The lawsuits name as defendants the SBA; Isabella Casillas Guzman in her official capacity as SBA administrator; Janet Yellen in her official capacity as secretary of the Treasury Department; and the US government.

According to court records, the Accordius Health affiliates were deemed ineligible for PPP loans in November because the company as a whole had exceeded the borrowing cap. Accordius Health appealed the decision, claiming that the limit was “improper because it is not found in the CARES Act or in the Economic Aid Act.” 

Initially, PPP loans were limited to no more than $10 million for a single eligible borrower. Later, the SBA placed a $20 million cap on PPP loans that businesses in a “single corporate group” could receive.

But in the complaint, Accordius Health said that “Congress never adopted a limitation in the form of a maximum cap that a so-called ‘corporate group’ might borrow or seek forgiveness of, and did not even mention corporate groups as a category.”

The SBA’s Office of Hearings and Appeals upheld the SBA’s decision, ruling that the Accordius Health affiliates are, indeed, part of a corporate group and bound by the $20 million borrowing limit. The company, however, maintains that each Accordius Health facility is “a separate and distinct operating company from the other 47 entities for which SBA denied loan forgiveness.”

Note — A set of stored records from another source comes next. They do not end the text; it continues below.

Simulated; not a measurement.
{"property": "segregation of a dopant, solute or vacancy to a planar fault", "host": "GaSb", "host_structure": "zinc-blende", "fault": "coherent twin boundary on (1 1 1)", "guest": "Bi on a site of Sb, neutral", "series": ["Guests on sites of Sb at the coherent twin boundary on (1 1 1) in zinc-blende GaSb"], "definition": "A segregation energy is that of the cell with the guest at a site, less that with it at the reference, 8.4 Å from the fault's middle. A negative one means that the fault binds the guest. The twin is a rotated one, which keeps the crystal's polarity. The record is for this charge alone, which needn't be the stable one.", "method": "r²SCAN, with plane waves and PAW, in a fixed periodic cell of 240 sites, in which the faults lie 18 Å apart and the guest 15.0 Å from its images. The learned potential PET-MAD, which knows no charge, relaxed 20 starts, with the guest or its neighbours pushed off each site. r²SCAN relaxed every atom, from each ideal site, shaken and without symmetry. The plane waves faded out smoothly about a cutoff of 360 eV, with Gaussian smearing of 0.01 eV, and energies are taken to zero width. The k-mesh was 2×2×1, shifted off Γ. The DFT code's search for lower electronic states ran on each final structure, and included magnetic ones. HSE06 and PBEsol repeated the main sites as single points on r²SCAN's structures, at 300 and 300 eV. The structures were scaled by 0.997 for PBEsol, which brings the pure host to that functional's own volume. There is no spin–orbit coupling, and no vibration or temperature. Neighbours are listed out to 3.24 Å, or to 1.22 times the nearest one's distance if that is more.", "known_errors": "No segregation energy has been checked against a measurement. Wider or longer cells moved ten guests' energies by 0.003 eV (3%) on average, and at most by 0.019. A search with about three times the starts, and harder shakes, changed one of 32 cases drawn at random by over 0.01 eV: an interstitial H, by 0.08. None of those guests had a lone pair.", "segregation_energy_on_the_site_nearest_the_fault's_middle_eV": {"r2SCAN": -0.01, "HSE06": -0.009, "PBEsol": -0.009}, "agreement": "Every method is within 0.01 of zero.", "sites": [{"height_ang": 1.34, "segregation_energy_eV": {"r2SCAN": -0.01, "HSE06": -0.009, "PBEsol": -0.009}, "r2SCAN": {"without_the_guest": {"stacking": "hexagonal", "neighbours_ang": "3 Ga at 2.656, 1 Ga at 2.672", "bader_charge_e": -0.38}, "neighbours_ang": "3 Ga at 2.718, 1 Ga at 2.733", "move_off_the_site_ang": 0.0, "bader_charge_e": -0.3, "gap_on_a_mesh_that_misses_the_band_edges_eV": 1.11}}, {"height_ang": -2.22, "segregation_energy_eV": {"r2SCAN": 0.004, "HSE06": 0.004, "PBEsol": 0.005}, "r2SCAN": {"without_the_guest": {"stacking": "cubic", "neighbours_ang": "4 Ga at 2.656", "bader_charge_e": -0.38}, "neighbours_ang": "4 Ga at 2.717", "move_off_the_site_ang": 0.01, "bader_charge_e": -0.3, "gap_on_a_mesh_that_misses_the_band_edges_eV": 1.11}}, {"height_ang": 4.88, "segregation_energy_eV": {"r2SCAN": 0.002}, "r2SCAN": {"without_the_guest": {"stacking": "cubic", "neighbours_ang": "4 Ga at 2.654", "bader_charge_e": -0.38}, "neighbours_ang": "4 Ga at 2.715", "move_off_the_site_ang": 0.0, "bader_charge_e": -0.29, "gap_on_a_mesh_that_misses_the_band_edges_eV": 1.12}}, {"height_ang": -5.76, "segregation_energy_eV": {"r2SCAN": 0.0}, "r2SCAN": {"without_the_guest": {"stacking": "cubic", "neighbours_ang": "4 Ga at 2.655", "bader_charge_e": -0.38}, "neighbours_ang": "4 Ga at 2.716", "move_off_the_site_ang": 0.0, "bader_charge_e": -0.3, "gap_on_a_mesh_that_misses_the_band_edges_eV": 1.12}}, {"height_ang": 8.42, "role": "the reference", "stands_at_eV": 0.0, "r2SCAN": {"without_the_guest": {"stacking": "cubic", "neighbours_ang": "4 Ga at 2.655", "bader_charge_e": -0.38}, "neighbours_ang": "4 Ga at 2.716", "move_off_the_site_ang": 0.0, "bader_charge_e": -0.3, "gap_on_a_mesh_that_misses_the_band_edges_eV": 1.12}}], "change_in_the_fault's_energy_for_each_percent_of_those_sites_mJ_per_m2": {"about": "It's an estimate for dilute guests spread at random, with no segregation. One part sums the energies on the 3 atomic planes of Sb nearest the fault, and is uncertain by about 0.1, from the reference alone. The other is from the fault's own stress, as each per cent changes the lattice by +0.034%, taken as alike along all axes.", "r2SCAN": 0.1, "its_parts": {"from_the_sites": 0.0, "from_the_lattice": 0.1}}, "relaxation_volume_at_the_reference_from_the_cell's_pressure_r2SCAN_ang3": 5.9, "clean_fault_r2SCAN": {"energy_mJ_per_m2": 21.5, "expansion_along_the_normal_ang": 0.014, "volume_for_each_site_ang3": 28.85}, "perfect_crystal_r2SCAN": {"space_group": "F-43m (216)", "unstrained_cell_to_which_the_indices_refer": {"a_ang": 6.132, "b_ang": 6.132, "c_ang": 6.132, "alpha": 90.0, "beta": 90.0, "gamma": 90.0}, "bulk_modulus_at_fixed_shape_and_sites_GPa": 54, "unstrained_gap_eV": 0.42}, "structures_r2SCAN": {"about": "The atoms are those nearest the guest, in Å from it, with z along the fault's normal.", "cell_ang": [[13.009, -7.511, 0.0], [0.0, 15.021, 0.0], [0.0, 0.0, 35.433]], "at_a_height_of_1.34_ang": ["Bi 0.000 0.000 0.000", "Ga 2.217 1.280 0.911", "Ga -0.001 -2.560 0.912", "Ga -2.218 1.281 0.911", "Ga 0.002 0.002 -2.733", "Sb -2.175 -3.769 0.003", "Sb 2.175 -3.769 0.003", "Sb -4.352 0.002 0.003", "Sb 2.177 3.769 0.003", "Sb 4.353 0.002 0.003", "Sb -2.177 3.769 0.002", "Sb 2.177 1.257 3.558", "Sb 0.001 -2.513 3.558", "Sb -2.176 1.257 3.558", "Sb 0.001 -2.512 -3.574", "Sb -2.176 1.258 -3.574", "Sb 2.178 1.258 -3.574"], "at_the_reference": ["Bi 0.000 0.000 0.000", "Ga 2.216 1.280 0.906", "Ga -0.001 -2.560 0.907", "Ga -2.217 1.280 0.907", "Ga 0.000 0.000 -2.717", "Sb 2.176 -3.768 0.000", "Sb 2.176 3.769 0.000", "Sb 4.352 0.000 0.000", "Sb -2.177 -1.257 -3.553", "Sb -2.176 -3.769 0.001", "Sb -4.352 0.000 0.001", "Sb -2.176 3.769 0.000", "Sb 2.178 -1.257 -3.553", "Sb 0.001 2.514 -3.553", "Sb 2.176 1.257 3.555", "Sb 0.000 -2.513 3.556", "Sb -2.177 1.257 3.556"]}, "run_times": ["r²SCAN relaxation of the perfect crystal, in the DFT code (2 atoms): 9 s on 8 vCPUs (AMD EPYC).", "r²SCAN relaxation of a fault, with single points of it and of the perfect crystal, in the DFT code (20 atoms): 244 s on 16 vCPUs (Intel Xeon).", "a search of a guest's sites and forms on the learned potential PET-MAD (240 atoms): 84 s on 16 vCPUs (Intel Xeon).", "r²SCAN runs of the wide cell without a guest, in the DFT code, 2 runs (240 atoms): 93 to 748 s each on 16 vCPUs (AMD EPYC 9755, Intel Xeon).", "r²SCAN relaxation and single point of a guest at one site, in the DFT code, 5 runs (240 atoms): 998 to 2,414 s each on 16 vCPUs (AMD EPYC, Intel Xeon).", "HSE06 single points on r²SCAN's structures, in the DFT code (240 atoms): 128 s on one H100.", "PBEsol search for the perfect crystal's volume, in the DFT code (2 atoms): 5 s on 8 vCPUs (AMD EPYC).", "a step, with no result as it ran out of memory, 3 runs: 523 to 808 s each on 16 vCPUs (Intel Xeon).", "PBEsol single points on r²SCAN's structures, in the DFT code, 3 runs (240 atoms): 18 s each on one H100."]}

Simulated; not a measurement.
{"formula": "ZnGaAlTe2Se2", "space_group": "P1", "property": "spin–orbit splittings at the band edges", "method": {"name": "r²SCAN with spin–orbit coupling", "program": "dft", "known_error": "In our tests on 11 semiconductors with no atom heavier than tellurium, r²SCAN's split-off energies were typically 5% under the measured ones (in Carrier and Wei, arXiv:cond-mat/0403409), while its gaps are usually too narrow, and its spin splittings have had only one test against measurement (Sakano et al., arXiv:1205.3005)."}, "notes": ["The bands, and so the gap, were made self-consistent with spin–orbit coupling, with no atom moved.", "Coordinates of k are in the reciprocal axes of the conventional cell.", "The remaining notes are on the crystal's structure and ground state.", "The gap in r²SCAN+rVV10 is typically 20 to 30% too narrow, by our tests.", "With spin–orbit coupling a gap in r²SCAN+rVV10 is usually too narrow, so it needn't be nearer the real one than the gap without."], "caution": "Some of these results are doubtful; see the notes after them.", "values": {"r²SCAN_gap_without_the_coupling_eV": 1.92, "r²SCAN_gap_with_the_coupling_eV": 1.78, "valence_top_at": "Γ", "conduction_bottom_at": "near k = (0, 0.01, −0.5)", "valence_spin_splitting_meV": 0, "valence_spin_splitting_coefficient_α_eV_Å": 0.17, "conduction_spin_splitting_meV": 5, "conduction_spin_splitting_coefficient_α_eV_Å": 0.22}, "structure": {"cell": {"a": 5.723, "b": 5.797, "c": 6.937, "alpha": 113.61, "beta": 113.95, "gamma": 90.07}, "sites": [["Zn", "1a", 0, 0, 0], ["Ga", "1a", 0.2709, 0.7668, 0.4972], ["Al", "1a", 0.4984, 0.5383, 0.9952], ["Te", "1a", 0.1018, 0.1502, 0.7266], ["Te", "1a", 0.8674, 0.3909, 0.2687], ["Se", "1a", 0.3927, 0.8989, 0.2526], ["Se", "1a", 0.6297, 0.6305, 0.741]], "relaxed_in": "r²SCAN+rVV10", "starting_structure": "a calculated one from the Open Quantum Materials Database"}, "ground_state": {"method": "r²SCAN+rVV10", "program": "dft", "energy_above_hull_meV_per_atom": 45, "magnetic_order": "none"}, "notes_on_the_results": {"notes": ["Without the coupling, the valence edge at Γ has three levels within 332 meV. With it, the second pair of levels there lies 207 meV lower than the first, and the third 760 meV lower. The closest fit to one threefold level has a split-off energy of 615 meV. That doesn't count as a value, since levels so far apart may be unrelated, and fit by chance.", "Without the coupling, the conduction edge isn't a threefold level that lies clear of the other bands, so it gets no split-off energy.", "Spins at the valence edge: the band's two branches lie within 1 meV of each other. Near Γ they part by 2αk, with a linear coefficient α of 0.17 eV Å along [3 −2 2] and 0.06 across it. The spins mix Rashba's pattern with a radial one. Their component along any one axis makes up at most 90% of their squared length, with each direction of k weighted by its splitting squared. But the spin–orbit field that splits the branches keeps less to one axis than the spins do, since they follow it more fully along some axes than along others. The field's share, which is the largest α² over the sum of α² along α's three principal axes, is 84%, and counts as the overall share. Rashba's pattern makes up 50% of the spins' squared length, with the same weights.", "Spins at the conduction edge: the band's two branches lie 4.7 meV apart. The edge lies 0.013 Å⁻¹ from the zone-boundary point k = (0, 0, 0.5), where time reversal makes them meet, and 1.3 meV lower than the band there. Near that point they part by 2αk, with a linear coefficient α of 0.22 eV Å along [1 2 2], 0.10 roughly along [1 −3 2], and 0.06 at right angles to both. The spins mix Rashba's pattern with Dresselhaus's. Their component along any one axis makes up at most 78% of their squared length, with each direction of k weighted by its splitting squared. Rashba's pattern makes up 71% of the spins' squared length, with the same weights."]}, "run_times": {"this_property": ["r²SCAN single point, 2 runs (7 atoms): 14 s (4×4×4 k-mesh) and 36 s (240 k-points) on 4 vCPUs (AMD EPYC).", "r²SCAN single point with band energies (7 atoms, 4×4×4 k-mesh, bands at 196 k-points): 12 s on 16 vCPUs (AMD EPYC).", "r²SCAN single point with band energies (7 atoms, 4×4×4 k-mesh, bands at 44 k-points): 18 s on 4 vCPUs (AMD EPYC).", "r²SCAN+SOC single point with band energies (7 atoms, 4×4×4 k-mesh, with a search for the band edges over many further k-points): 43 s on 16 vCPUs (AMD EPYC).", "Together these used 19 vCPU-minutes."]}}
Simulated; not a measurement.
{"formula": "Na2CrO4", "space_group": "Cmcm", "property": "Seebeck coefficient against doping and temperature", "of": {"carriers": "electrons"}, "method": {"name": "Boltzmann equation at a constant relaxation time, on r²SCAN's bands with spin–orbit coupling", "program": "The DFT code and BoltzTraP2 26.3.1", "known_error": "In our only tests with gaps over 1 eV in r²SCAN, on three oxides and TiCoSb, whose gaps reach 2.2 eV, it fell short of all 14 measured coefficients, typically by a third."}, "notes": ["BoltzTraP2 interpolated the bands from 88 k-points that symmetry leaves distinct, and misses further points near the edges by about 2 meV.", "Each mass is that of one parabolic band with as many electrons and the same conductivity or Seebeck coefficient.", "The values without an axis are for grains of all orientations side by side.", "While one sign of carrier conducts, the coefficient depends on how the relaxation time changes with energy, and not on its length. The second set of values has scattering in proportion to the density of states, which in doped crystals missed measurements by more, nearly always falling short, and sometimes had the wrong sign.", "Doping only moves the Fermi level in the static crystal's bands, which is crude at 10²¹ per cm³. Phonon drag and polarons are left out, and whether the crystal can be so doped or so heated isn't calculated.", "The remaining notes are on the crystal's structure and ground state.", "In a chromate or an alkali metal's vanadate, the gap in r²SCAN can be too wide, as four were by 15 to 23% in our tests."], "caution": "Some of these results are doubtful; see the notes after them.", "values": {"net_doping_per_cm3": [1e+18, 1e+19, 1e+20, 1e+21], "seebeck_coefficient_microvolt_per_K": {"300 K": [-732, -534, -337, -153], "600 K": [-810, -612, -414, -219], "900 K": [-848, -649, -451, -254]}, "seebeck_coefficient_with_scattering_by_density_of_states_microvolt_per_K": {"300 K": [-673, -475, -279, -101], "600 K": [-758, -559, -361, -168], "900 K": [-807, -608, -410, -214]}, "seebeck_coefficient_by_axis_microvolt_per_K": {"a": {"300 K": [-739, -541, -344, -157], "600 K": [-809, -610, -412, -216], "900 K": [-847, -648, -450, -252]}, "b": {"300 K": [-716, -517, -320, -134], "600 K": [-797, -599, -401, -207], "900 K": [-836, -638, -439, -242]}, "c": {"300 K": [-736, -538, -342, -159], "600 K": [-817, -619, -421, -226], "900 K": [-854, -655, -457, -259]}}, "conductivity_over_relaxation_time_1e18_per_ohm_m_s": {"300 K": [0.0064, 0.064, 0.63, 5.8], "600 K": [0.0044, 0.044, 0.44, 4.1], "900 K": [0.0031, 0.031, 0.31, 2.9]}, "conductivity_over_relaxation_time_by_axis_1e18_per_ohm_m_s": {"a": {"300 K": [0.0057, 0.057, 0.56, 5.3], "600 K": [0.004, 0.04, 0.4, 3.7], "900 K": [0.0028, 0.028, 0.27, 2.6]}, "b": {"300 K": [0.005, 0.05, 0.49, 4.1], "600 K": [0.003, 0.03, 0.3, 2.7], "900 K": [0.002, 0.02, 0.2, 1.8]}, "c": {"300 K": [0.0085, 0.085, 0.85, 7.9], "600 K": [0.0062, 0.062, 0.62, 5.8], "900 K": [0.0045, 0.045, 0.44, 4.2]}}, "fermi_level_above_the_conduction_band_bottom_eV": {"300 K": [-0.16, -0.1, -0.04, 0.04], "600 K": [-0.38, -0.26, -0.14, -0.01], "900 K": [-0.63, -0.45, -0.27, -0.08]}, "conductivity_mass_in_electron_masses": {"300 K": [4.4, 4.4, 4.5, 4.9], "600 K": [6.4, 6.4, 6.4, 6.9], "900 K": [9.2, 9.2, 9.2, 9.8]}, "seebeck_mass_in_electron_masses": {"300 K": [6.3, 6.3, 6.3, 6.3], "600 K": [5.8, 5.8, 5.8, 5.6], "900 K": [5.2, 5.2, 5.2, 5.0]}, "highest_power_factor_over_relaxation_time_1e10_W_per_m_K2_s": {"300 K": 13, "600 K": 19, "900 K": 18}, "doping_at_that_power_factor_per_cm3": {"300 K": 9e+20, "600 K": 1e+21, "900 K": 1e+21}, "seebeck_coefficient_at_that_power_factor_microvolt_per_K": {"300 K": -158, "600 K": -219, "900 K": -254}, "gap_of_these_bands_eV": 3.12}, "structure": {"cell": {"a": 5.839, "b": 9.152, "c": 7.085}, "sites": [["Na", "4a", 0, 0, 0], ["Na", "4c", 0, 0.3139, 0.25], ["Cr", "4c", 0, 0.6458, 0.25], ["O", "8f", 0, 0.2506, 0.5629], ["O", "8g", 0.2297, 0.5405, 0.25]], "relaxed_in": "r²SCAN", "starting_structure": "a measured one from the Crystallography Open Database"}, "ground_state": {"method": "r²SCAN", "program": "dft", "energy_above_hull_meV_per_atom": 0, "magnetic_order": "none"}, "notes_on_the_results": {"notes": ["The bands have a gap of 3.12 eV, against a gap of 3.12 eV without spin–orbit coupling.", "Within 0.3 eV of their bottom, the conduction bands have minima at the zone-boundary point k = (0, 1, 0) (one valley), at Γ (one valley), at a point near k = (0, 0.64, 0) (2 valleys, 0.09 eV higher), at the zone-boundary point k = (0, 0, 0.5) (one valley, 0.13 eV higher) and further off at other points. Here k is in the reciprocal axes of the conventional cell. Valleys with a barrier of under 15 meV between them count as one.", "The highest power factor is sought among the dopings of 10¹⁷ to 10²¹ per cm³ that give the coefficient the carriers' own sign, and leave the Fermi level within 0.5 eV of the gap. At 600 and 900 K it is still rising at one of those limits."]}, "run_times": {"this_property": ["r²SCAN+SOC single point with band energies, 2 runs (14 atoms, 48 k-points): 7 s (bands at 42 k-points) and 12 s (bands at 78 k-points) on 16 vCPUs (AMD EPYC).", "BoltzTraP2, band interpolation and Boltzmann transport (14 atoms, 12 bands, 88 irreducible k-points): 5 s on 4 vCPUs (AMD EPYC).", "BoltzTraP2, band interpolation and search for valleys (14 atoms, 12 bands, 88 irreducible k-points): 2 s on 4 vCPUs (AMD EPYC).", "Together these used 5.5 vCPU-minutes."]}}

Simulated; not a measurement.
{"formula": "InAlN2", "space_group": "I-42d", "property": "point defect", "of": {"defect": "interstitial H"}, "method": {"name": "DD-RSH-CAM supercell at one k-point, with the atoms held where r²SCAN left them after a search in PBEsol, and corrected for its size", "program": "VASP 6.6.1, with our DFT code for the band gap and the permittivities, and pydefect 0.10.1 for the correction", "known_error": "Hydrogen's levels were 0.13 eV from measured ones on average in eight semiconductors."}, "notes": ["Charges from +1 to −1 were calculated, in a supercell of 80 atoms whose images lie 10.3 Å apart. There, at one mean-value k-point, away from Γ, VASP relaxed ten defect structures with PBEsol, and then, with r²SCAN, the best at each charge that the defect held. A relaxation stops, often at its first step in the second functional, once it is predicted to gain under 4 meV more in the first or 8 meV in the second, and that gain is counted. One that runs out of steps may have up to 50 meV left. The size correction (after Kumagai and Oba) uses a static permittivity of 10.1 to 10.4 by axis.", "VASP then ran DD-RSH-CAM on four of the defect's structures and on the perfect cell, with the atoms held. Those are the states that were stable in r²SCAN or might become so, and the hybrid hasn't tested any other charge. The valence-band top is the perfect cell's highest level, moved by r²SCAN's step from its k-point to the true top, and the gap of 2.9 eV is DD-RSH-CAM's by our DFT code. DD-RSH-CAM's share of exact exchange falls from 100% at short range to 18% at long range, which is the inverse of the crystal's electronic permittivity, and is half way between at 0.3 Å.", "Only its likeliest places were calculated, so a lower one may have been missed. Only the nearest neighbours are listed, so longer bonds may be left out.", "A shallow level's depth isn't the hybrid's own, since the model takes its mass and permittivity from the study in r²SCAN.", "The remaining notes are on the crystal's structure and ground state.", "The gap in r²SCAN is typically 20 to 30% too narrow, by our tests."], "caution": "Some of these results are doubtful; see the notes after them.", "values": {"host_band_gap_eV": 2.9, "stable_charges": [1, 0], "transition_levels": [{"charges": "+1/0", "above_valence_band_eV": 2.88, "below_conduction_band_eV": 0.03, "kind": "shallow donor"}]}, "structure": {"cell": {"a": 4.707, "c": 9.184}, "sites": [["In", "4a", 0, 0, 0], ["Al", "4b", 0, 0, 0.5], ["N", "8d", 0.2985, 0.25, 0.125]], "relaxed_in": "r²SCAN", "starting_structure": "a calculated one from the Alexandria database"}, "ground_state": {"method": "r²SCAN", "program": "our DFT code", "energy_above_hull_meV_per_atom": 35, "magnetic_order": "none"}, "notes_on_the_results": {"notes": ["As the Fermi level rises through the gap, the defect's charge goes from +1 to 0. (+1/0) is shallow: no deeper state of its electron was found, and a hydrogen-like model with a calculated band mass of 0.21 free-electron masses binds it by roughly 0.028 eV. No negative state was found to be stable in the gap (though the crossing (+1/−1) lies only 0.39 eV inside the conduction band).", "Counting from the valence-band top, the study from r²SCAN's energies, in HSE06's gap of 2.5 eV, has (+1/0) shallow, about 0.028 eV from the conduction-band bottom by a hydrogen-like model.", "At a charge of +1, it has 1 N at 1.05 Å.", "These further numbers aren't settled. Another state at a charge of 0 isn't counted, since some of the charge is in a band. If it is counted, then by DD-RSH-CAM's own states, at +1, 0 and −1, (+1/0) lies 0.35 eV inside the conduction band. The energy of so spread an electron depends on the cell. At its one k-point, the perfect crystal's lowest empty level lies 0.88 eV above the conduction-band bottom, and the electron gains up to 0.32 eV by exchange with itself.", "The remaining notes are on the crystal's structure and ground state.", "Another structure of this formula, one from the Materials Project in space group Pna2_1, lies 22 meV per atom below the crystal."]}, "run_times": {"this_property": ["Our DFT code, r²SCAN DFPT permittivity and Born charges with their ground state (8 atoms, 128 k-points, further k-points of its own for the field's response): 26 s on 4 vCPUs (AMD EPYC).", "Our DFT code, RPA@r²SCAN dielectric matrix at one q-point with its ground state (8 atoms, 9 k-points, 913 empty bands, 150 eV screening cutoff): 19 s on 16 vCPUs (AMD EPYC).", "Our DFT code, DD-RSH-CAM single point (8 atoms, 5×5×5 k-mesh): 19 s on 16 vCPUs (AMD EPYC).", "Our DFT code, r²SCAN single point (8 atoms, 5×5×5 k-mesh): 5 s on 4 vCPUs (AMD EPYC).", "Our DFT code, HSE06 single point (8 atoms, 5×5×5 k-mesh): 16 s on 16 vCPUs (AMD EPYC).", "Our DFT code, r²SCAN single point with band energies (8 atoms, 6×6×6 k-mesh, bands at 4 k-points): 7 s on 4 vCPUs (AMD EPYC).", "Our DFT code, r²SCAN DFPT Γ-point phonons, permittivity and Born charges with their ground state (8 atoms, 128 k-points, further k-points of its own for the field's response): 21 s on 16 vCPUs (AMD EPYC).", "pydefect, finite-size charge corrections, 12 runs: 2 s each on 4 vCPUs (AMD EPYC), summing to 24 s.", "Its runs, timed or not, include those on the perfect crystal, and the semilocal search for the defect's structures."]}}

In separate filings, Accordius Health affiliates are petitioning the District Court for the Western District of North Carolina, Asheville Division, to reverse SBA’s Nov. 1 decision denying the company’s request for loan forgiveness, as well as the OHA’s March 8 and April 10 orders affirming the SBA’s decision and, as a result, an order directing SBA to forgive the Accordius Health’s PPP loan loans.

The company also is asking to be reimbursed by the SBA “for all sums repaid (and that will be repaid) on the PPP loan, plus interest, in an amount to be proven, attorneys’ fees and such other and further relief as the court may find just and proper.”

The law firm representing Accordius Health and affilates had not responded to a request for comment by the publication deadline.